Work task: Search the records for the string "VASP". Copy each line where it occurs.

____ Data shown

Relaxed structures: NaTaN2

In NaTaN2, every Na atom was replaced by Li or K. Each began in the structure of NaTaN2, and the atoms and the lattice relaxed within its symmetry.

NaTaN2 (I-42d), relaxed in PBEsol (Quantum ESPRESSO):
{"group": "I-42d", "cell": {"a": 5.317, "c": 8.765}, "sites": [["N", "8d", 0.1644, 0.75, 0.625], ["Na", "4a", 0, 0, 0], ["Ta", "4b", 0, 0, 0.5]]}

NaTaN2 (I-42d), relaxed in SCAN (VASP):
{"group": "I-42d", "cell": {"a": 5.309, "c": 8.748}, "sites": [["N", "8d", 0.1654, 0.75, 0.625], ["Na", "4a", 0, 0, 0], ["Ta", "4b", 0, 0, 0.5]]}

NaTaN2 (I-42d), relaxed in vdW-DF-C09 (SIESTA):
{"group": "I-42d", "cell": {"a": 5.341, "c": 8.712}, "sites": [["N", "8d", 0.1675, 0.75, 0.625], ["Na", "4a", 0, 0, 0], ["Ta", "4b", 0, 0, 0.5]]}

LiTaN2 (I-42d), relaxed in SCAN (VASP):
{"group": "I-42d", "cell": {"a": 4.787, "c": 9.08}, "sites": [["Li", "4a", 0, 0, 0], ["N", "8d", 0.211, 0.75, 0.625], ["Ta", "4b", 0, 0, 0.5]]}

LiTaN2 (I-42d), relaxed in vdW-DF-C09 (SIESTA):
{"group": "I-42d", "cell": {"a": 4.782, "c": 9.11}, "sites": [["Li", "4a", 0, 0, 0], ["N", "8d", 0.2151, 0.75, 0.625], ["Ta", "4b", 0, 0, 0.5]]}

KTaN2 (I-42d), relaxed in PBEsol (Quantum ESPRESSO):
{"group": "I-42d", "cell": {"a": 5.787, "c": 8.63}, "sites": [["K", "4a", 0, 0, 0], ["N", "8d", 0.1175, 0.75, 0.625], ["Ta", "4b", 0, 0, 0.5]]}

________

Solution for this task:
NaTaN2 (I-42d), relaxed in SCAN (VASP):
LiTaN2 (I-42d), relaxed in SCAN (VASP):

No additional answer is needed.